Seaborne thermal coal prices are rising as Middle East tensions around the Strait of Hormuz (handling ~20-30% of global seaborne crude) push Asian utilities to switch from spot LNG to coal. Morgan Stanley estimates Japan, Korea and Taiwan may need an extra 1.5-2.0 mt/month of thermal coal (an 8-10% increase in coal import demand), South Asia could add ~1.0-1.5 mt/month, and China could see incremental volumes equal to ~1.3% of effective thermal supply in extreme cases. Qatar supplies ~60% of South Asia’s LNG and ~15% of Northeast Asia’s, while Australia will tap reserves (36 days petrol, 29 days jet, 32 days diesel) with extended tensions risking diesel supply for coal mining — supporting further seaborne price upside and benefiting Chinese coal producers.

Analysis

Incremental thermal-coal demand driven by an LNG supply shock is a textbook demand shock for seaborne dry-bulk and thermal-coal pricing: tightness will manifest first in spot freight and prompt thermal coal cargoes, then in term coal premiums and port queueing.
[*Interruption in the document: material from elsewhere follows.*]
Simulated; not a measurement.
{"material": "amorphous SiO₂/largely crystalline HfO₂ with an oxide layer of 50% Mg and 50% Zr", "family": "dipole layers between amorphous silica and largely crystalline hafnia", "design": {"dopant": "Zr", "codopant": "Mg", "share": 50}, "added_cations_1e14_per_cm2": {"Mg": 3.63, "Zr": 3.63}, "method": "Learned potentials made this structure. NEP89 quenched the two films, and PET-MAD relaxed them, and then, with every mass set to 25 u, melted the middle of the stack at 5000 K, held it at 3200 K for 4.5 ps, cooled it to 1400 K in 9 ps and then to 100 K, and relaxed it. r²SCAN at 500 eV (PAW, Γ point, dipole correction) then relaxed it for up to 12 steps, towards 0.12 eV/Å. Atoms tagged 0 stayed where the potentials put them, and those tagged 2 moved as one body. The undoped stacks' and crystalline oxides' values were calculated beforehand in the DFT code, with the same PAW files. A threshold shift is the vacuum step of a blank, which is the same stack with a layer of HfO₂, less this stack's.", "check_against_measurements": "This method missed its check: for six elements, differences between mean shifts were 0.32 V off, where 0.25 was allowed and predicting no change gives 0.44. That supports a large change's direction, and not its size. The other quantities are unchecked. No measured shift was compared for Zr.", "limits": "There is no silicon channel, gate metal or fixed charge, and the layer was put at the interface by hand. The potentials have no explicit long-range electrostatics. PET-MAD's energies favour large dipoles more than r²SCAN's do, so it probably exaggerates differences between layers. The slab's free faces can set its gap. The melt's height is fixed by an assumed volume for each oxide, which the added thickness mostly repeats.", "note": "This is one small glass. Its step scatters from glass to glass by 0.6 to 1.2 V, depending on the layer, so only the mean of many is a prediction. A state's shares are as the DFT code divides it among the atoms, and another division would give other shares.", "zero_of_the_shifts": "The blank only adds HfO₂ to HfO₂, which should shift nothing, yet its vacuum step lies 0.26 ± 0.05 V from that of the stack with no layer, for an unknown cause. So the zero of these shifts is unsure by about that much, and those from the blank were mostly more negative than the measured ones. This layer's mean shift is negative from the blank and positive from the stack with no layer, so the calculation doesn't show which way it moves a threshold.", "threshold_shift_of_all_cells_V": {"mean": -0.186, "standard_error": 0.068, "cells": 127, "mean_from_the_stack_with_no_layer": 0.075}, "r2SCAN": {"vacuum_step_hafnia_less_silica_eV": -1.668, "slab_gap_eV": 4.266, "highest_filled_state_shares": {"Si": 0.03, "O": 0.94, "Hf": 0.0, "Zr": 0.0, "Mg": 0.02}, "lowest_empty_state_shares": {"Si": 0.01, "O": 0.42, "Hf": 0.23, "Zr": 0.32, "Mg": 0.03}, "threshold_shift_V": -0.249, "largest_force_left_eV_per_angstrom": 1.008, "dopants": {"Mg": {"effective_coordination_number": 4.17, "oxygen_bond_angstrom": 2.018, "share_of_its_oxygens_on_Si": 0.47, "share_of_its_oxygens_on_Hf": 0.82}, "Zr": {"effective_coordination_number": 5.32, "oxygen_bond_angstrom": 2.096, "share_of_its_oxygens_on_Si": 0.11, "share_of_its_oxygens_on_Hf": 0.83}}, "Si_O_Si_bridges": 41, "oxygens_on_one_Si": 14, "O_O_bonds": 0}, "structure_from_the_learned_potentials": {"cell_angstrom": [10.5, 10.5, 28.0], "elements": "Si Si O O Si O Si O O O O O Si O O O Si O O O O Si O O Si O O O O O Si O O O O O O Si O O Si O O O Si O O O O O O Si O Si O O O Si O Si Si O Si Si Si Si Si O Si O Si O O O O Hf O Hf O O Hf O O Hf Hf Hf O Hf Hf O Hf O O O O O O O O Hf Hf O O O Hf Hf O Hf O O O O O Hf O O Hf Hf O O O Hf O O O O O Hf O O O Hf Hf O O O O Hf Hf Hf O O O O O O Zr Mg Mg O Mg Zr O Mg O O Zr O Zr O O O O O", "tags": "11101100101010010100111100111001100011101110011100100000011110100000011022212222111112112111122221212221221222112112221111211121112221221121212111111111111111111111", "positions_angstrom": [[1.462, 5.916, 12.485], [9.667, 4.366, 11.096], [1.314, 6.902, 11.228], [8.092, 8.083, 7.493], [0.185, 2.759, 8.806], [2.888, 5.217, 12.638], [3.524, 4.917, 7.518], [3.116, 3.634, 6.574], [1.679, 8.944, 9.618], [4.098, 6.416, 5.026], [6.336, 4.116, 9.765], [0.769, 2.7, 5.597], [3.348, 0.147, 12.551], [2.774, 8.664, 5.996], [2.64, 6.227, 7.159], [7.616, 1.528, 9.498], [5.498, 5.743, 5.659], [0.139, 4.085, 9.8], [1.29, 6.825, 5.071], [4.812, 10.078, 5.59], [4.424, 9.712, 13.388], [5.435, 7.905, 10.761], [0.109, 4.892, 12.356], [3.597, 1.63, 13.119], [6.309, 0.128, 5.785], [5.06, 5.32, 7.165], [3.402, 10.472, 10.896], [4.504, 7.44, 12.052], [3.657, 4.418, 9.038], [6.863, 2.955, 7.228], [2.055, 2.389, 6.553], [5.114, 2.1, 8.869], [1.94, 9.974, 13.106], [10.346, 6.828, 7.412], [1.585, 2.335, 8.112], [8.13, 5.674, 8.506], [4.258, 3.184, 11.146], [8.807, 1.601, 10.594], [2.288, 3.695, 14.556], [6.619, 6.899, 5.602], [0.553, 8.171, 10.516], [10.186, 1.518, 9.709], [6.206, 6.623, 10.138], [3.594, 10.123, 8.025], [2.75, 7.057, 5.765], [8.444, 5.429, 10.976], [4.32, 8.331, 9.657], [8.826, 0.522, 11.758], [6.418, 1.572, 5.025], [9.166, 7.465, 5.171], [9.701, 7.685, 9.677], [3.431, 10.082, 6.419], [10.021, 4.987, 5.66], [7.791, 7.989, 5.885], [2.642, 0.963, 6.055], [6.151, 4.342, 5.051], [6.517, 0.387, 7.37], [4.655, 8.115, 13.512], [10.343, 9.004, 11.696], [3.236, 9.52, 9.542], [4.827, 3.47, 9.71], [9.66, 3.036, 7.58], [7.223, 5.439, 9.862], [9.029, 7.041, 8.332], [10.364, 6.546, 5.801], [6.956, 3.012, 5.595], [6.589, 1.735, 8.255], [8.534, 3.008, 5.198], [9.867, 3.431, 6.006], [0.429, 1.88, 13.612], [0.998, 2.736, 14.841], [7.341, 9.453, 5.332], [5.924, 7.305, 22.968], [8.317, 9.054, 20.961], [3.117, 0.304, 22.916], [2.807, 5.609, 15.288], [5.595, 2.055, 21.158], [9.734, 0.301, 21.447], [5.924, 0.305, 22.969], [3.067, 9.056, 20.959], [10.404, 10.481, 13.206], [4.205, 2.004, 17.152], [1.276, 1.958, 16.267], [2.997, 2.074, 18.795], [10.498, 3.844, 17.382], [7.068, 9.054, 22.546], [6.364, 5.166, 18.313], [8.246, 1.846, 18.859], [4.482, 7.305, 21.442], [4.12, 3.812, 19.238], [2.811, 8.986, 18.734], [6.678, 9.902, 16.227], [4.452, 9.009, 17.498], [5.595, 5.554, 21.156], [3.066, 2.056, 20.96], [0.675, 0.301, 22.972], [3.066, 5.558, 20.96], [1.521, 5.505, 16.869], [8.365, 3.806, 22.921], [8.188, 5.727, 18.87], [1.82, 5.552, 22.547], [5.924, 3.806, 22.97], [0.345, 9.053, 21.159], [4.248, 0.391, 19.292], [7.069, 5.554, 22.547], [1.82, 2.052, 22.547], [8.686, 9.397, 13.779], [7.069, 2.054, 22.547], [0.674, 3.803, 22.975], [3.115, 3.804, 22.915], [4.158, 7.214, 19.375], [8.416, 6.479, 14.39], [8.316, 2.056, 20.962], [5.433, 7.177, 17.754], [0.372, 10.086, 15.137], [3.116, 7.305, 22.918], [9.732, 7.302, 21.447], [4.483, 3.806, 21.443], [1.716, 7.243, 18.98], [7.024, 0.082, 18.922], [4.552, 4.616, 15.101], [2.734, 5.515, 18.814], [0.344, 5.552, 21.16], [9.546, 1.944, 17.363], [9.278, 8.884, 17.044], [9.51, 7.342, 19.342], [0.344, 2.053, 21.162], [5.549, 0.391, 17.575], [9.145, 3.797, 19.187], [1.63, 8.843, 16.977], [0.676, 7.302, 22.972], [1.821, 9.051, 22.546], [9.732, 3.802, 21.448], [1.782, 0.38, 18.527], [8.365, 7.305, 22.921], [8.366, 0.303, 22.919], [6.599, 6.918, 16.214], [8.369, 9.047, 18.859], [4.484, 0.306, 21.444], [4.094, 3.605, 13.032], [5.594, 9.055, 21.156], [9.572, 0.217, 19.271], [8.316, 5.556, 20.962], [6.982, 4.101, 15.824], [4.001, 5.738, 17.198], [1.156, 6.46, 14.035], [6.63, 5.519, 14.478], [2.012, 8.917, 14.922], [0.272, 7.275, 17.604], [8.888, 3.004, 11.416], [8.238, 9.152, 11.813], [7.723, 8.477, 15.241], [3.541, 7.532, 14.626], [9.958, 5.428, 14.311], [7.011, 7.556, 18.914], [5.929, 4.435, 12.992], [5.466, 3.853, 17.035], [6.606, 2.274, 17.82], [0.334, 0.18, 17.037], [6.158, 7.772, 13.979], [10.339, 3.829, 15.321], [9.49, 5.618, 17.358], [6.516, 8.984, 11.143], [1.571, 3.663, 18.695]]}, "structure_after_r2SCAN": {"cell_angstrom": [10.5, 10.5, 28.0], "elements": "Si Si O O Si O Si O O O O O Si O O O Si O O O O Si O O Si O O O O O Si O O O O O O Si O O Si O O O Si O O O O O O Si O Si O O O Si O Si Si O Si Si Si Si Si O Si O Si O O O O Hf O Hf O O Hf O O Hf Hf Hf O Hf Hf O Hf O O O O O O O O Hf Hf O O O Hf Hf O Hf O O O O O Hf O O Hf Hf O O O Hf O O O O O Hf O O O Hf Hf O O O O Hf Hf Hf O O O O O O Zr Mg Mg O Mg Zr O Mg O O Zr O Zr O O O O O", "tags": "11101100101010010100111100111001100011101110011100100000011110100000011022212222111112112111122221212221221222112112221111211121112221221121212111111111111111111111", "positions_angstrom": [[1.377, 5.808, 12.422], [9.622, 4.256, 11.094], [1.324, 6.752, 11.129], [8.092, 8.083, 7.493], [0.176, 2.718, 8.794], [2.781, 5.072, 12.715], [3.524, 4.917, 7.518], [3.116, 3.634, 6.574], [1.655, 8.847, 9.551], [4.098, 6.416, 5.026], [6.263, 4.07, 9.724], [0.769, 2.7, 5.597], [3.355, -0.097, 12.504], [2.774, 8.664, 5.996], [2.64, 6.227, 7.159], [7.594, 1.515, 9.5], [5.498, 5.743, 5.659], [0.101, 4.021, 9.806], [1.29, 6.825, 5.071], [4.812, 10.078, 5.59], [4.445, 9.471, 13.325], [5.356, 7.798, 10.653], [0.067, 4.782, 12.334], [3.669, 1.378, 13.053], [6.309, 0.128, 5.785], [5.06, 5.32, 7.165], [3.41, 10.292, 10.855], [4.431, 7.248, 11.91], [3.628, 4.428, 9.032], [6.863, 2.955, 7.228], [2.055, 2.389, 6.553], [5.084, 2.053, 8.814], [1.945, 9.728, 13.03], [10.346, 6.828, 7.412], [1.585, 2.335, 8.112], [8.13, 5.674, 8.506], [4.084, 3.052, 11.018], [8.807, 1.512, 10.564], [2.301, 3.374, 14.471], [6.619, 6.899, 5.602], [0.57, 8.046, 10.457], [10.175, 1.45, 9.667], [6.221, 6.577, 10.072], [3.594, 10.123, 8.025], [2.75, 7.057, 5.765], [8.379, 5.286, 10.964], [4.262, 8.187, 9.522], [8.804, 0.357, 11.659], [6.418, 1.572, 5.025], [9.166, 7.465, 5.171], [9.671, 7.629, 9.684], [3.431, 10.082, 6.419], [10.021, 4.987, 5.66], [7.791, 7.989, 5.885], [2.642, 0.963, 6.055], [6.151, 4.342, 5.051], [6.517, 0.387, 7.37], [4.589, 7.861, 13.394], [10.356, 8.816, 11.666], [3.218, 9.413, 9.472], [4.759, 3.41, 9.646], [9.66, 3.036, 7.58], [7.195, 5.365, 9.816], [9.029, 7.041, 8.332], [10.364, 6.546, 5.801], [6.956, 3.012, 5.595], [6.589, 1.735, 8.255], [8.534, 3.008, 5.198], [9.867, 3.431, 6.006], [0.56, 1.598, 13.412], [1.005, 2.437, 14.692], [7.341, 9.453, 5.332], [5.557, 6.923, 22.496], [7.949, 8.672, 20.489], [2.749, -0.078, 22.443], [2.747, 5.356, 15.017], [5.228, 1.673, 20.685], [9.366, -0.081, 20.974], [5.556, -0.077, 22.496], [2.7, 8.674, 20.486], [10.355, 10.275, 13.06], [3.945, 1.571, 16.738], [1.172, 1.719, 16.202], [2.591, 1.732, 18.244], [10.236, 3.44, 17.08], [6.7, 8.672, 22.073], [6.12, 4.481, 18.053], [7.926, 1.468, 18.403], [4.115, 6.923, 20.969], [3.785, 3.396, 18.725], [2.484, 8.564, 18.342], [6.508, 8.909, 16.622], [3.995, 8.725, 16.978], [5.228, 5.172, 20.684], [2.699, 1.674, 20.487], [0.307, -0.08, 22.499], [2.699, 5.176, 20.487], [1.352, 5.171, 16.505], [7.997, 3.424, 22.448], [7.849, 5.352, 18.339], [1.452, 5.17, 22.074], [5.556, 3.424, 22.498], [-0.023, 8.671, 20.686], [3.891, 0.017, 18.86], [6.702, 5.172, 22.074], [1.452, 1.67, 22.074], [8.532, 9.149, 13.671], [6.701, 1.672, 22.074], [0.307, 3.421, 22.502], [2.747, 3.423, 22.442], [3.879, 6.927, 18.873], [8.39, 6.205, 14.163], [7.949, 1.674, 20.49], [5.211, 7.011, 17.256], [0.236, 9.835, 14.95], [2.749, 6.923, 22.445], [9.364, 6.92, 20.974], [4.116, 3.424, 20.97], [1.4, 6.823, 18.685], [6.626, -0.19, 18.75], [4.55, 4.364, 14.803], [2.498, 5.172, 18.368], [-0.023, 5.171, 20.687], [9.286, 1.556, 16.938], [9.056, 8.522, 16.684], [9.112, 7.014, 18.861], [-0.024, 1.671, 20.689], [5.19, -0.028, 17.332], [8.827, 3.414, 18.731], [1.258, 8.411, 16.706], [0.308, 6.92, 22.499], [1.453, 8.669, 22.073], [9.364, 3.42, 20.975], [1.44, -0.041, 18.259], [7.998, 6.923, 22.449], [7.998, -0.079, 22.447], [6.689, 6.321, 16.135], [7.811, 8.651, 18.37], [4.116, -0.076, 20.971], [4.037, 3.329, 12.91], [5.227, 8.674, 20.683], [9.177, -0.213, 18.758], [7.949, 5.175, 20.489], [6.914, 3.636, 15.506], [3.841, 5.458, 16.818], [1.05, 6.434, 13.939], [6.602, 5.083, 14.262], [1.813, 8.531, 14.725], [-0.024, 6.911, 17.339], [8.9, 2.87, 11.45], [8.108, 9.033, 11.722], [7.745, 7.963, 15.026], [3.47, 7.296, 14.472], [9.984, 5.265, 14.46], [6.588, 7.056, 18.674], [5.908, 4.076, 12.737], [5.281, 3.389, 16.659], [6.397, 1.698, 17.171], [-0.005, -0.224, 16.856], [6.036, 7.408, 13.941], [10.255, 3.454, 15.026], [9.312, 5.248, 16.889], [6.366, 8.92, 11.102], [1.251, 3.354, 18.399]]}, "run_times": ["melt and quench of 2 cells with the learned potential PET-MAD, 64 runs (164 atoms): 2,145 to 4,724 s each on 4 vCPUs (AMD EPYC, Intel Xeon).", "r²SCAN relaxation, 127 runs (164 atoms): 98 to 1,416 s each on 16 vCPUs (AMD EPYC, Intel Xeon).", "HSE06 single point, 4 runs (164 atoms): 370 to 740 s each on 16 vCPUs (AMD EPYC, Intel Xeon)."]}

Expect a 4–8 week window where sellers with available tonnage and flexible port access capture outsized margin; that window determines whether miners can monetise the squeeze or whether logistics and diesel bottlenecks cap delivered volumes. Second-order beneficiaries include dry-bulk owners with Panamax/Capesize flexibility and coastal transship operators who can arbitrage regional coal flows; conversely, coal-import dependent utilities with constrained fuel storage or logistics are margin-squeezed and face higher credit stress if the outage persists beyond 2–3 months. Operational risk sits with miners in Australia/Indonesia where diesel or workforce disruptions (logistics or sanctions/insurance) can convert a price rally into lost sales and volatile realizations. Catalysts and reversals are concentrated in three timebands: days–weeks (insurance/tanker-premium and spot freight spikes), 1–3 months (re-routing of global LNG cargoes and alternative supplier fills), and >3–6 months (structural contract re-pricing and regulatory pushback on coal imports). The consensus risk is underestimating mean reversion in freight and coal spot premia once alternative LNG cargoes are reallocated or diplomatic corridors stabilise; trade exposures should therefore be time-boxed and hedged for logistic tail-risk.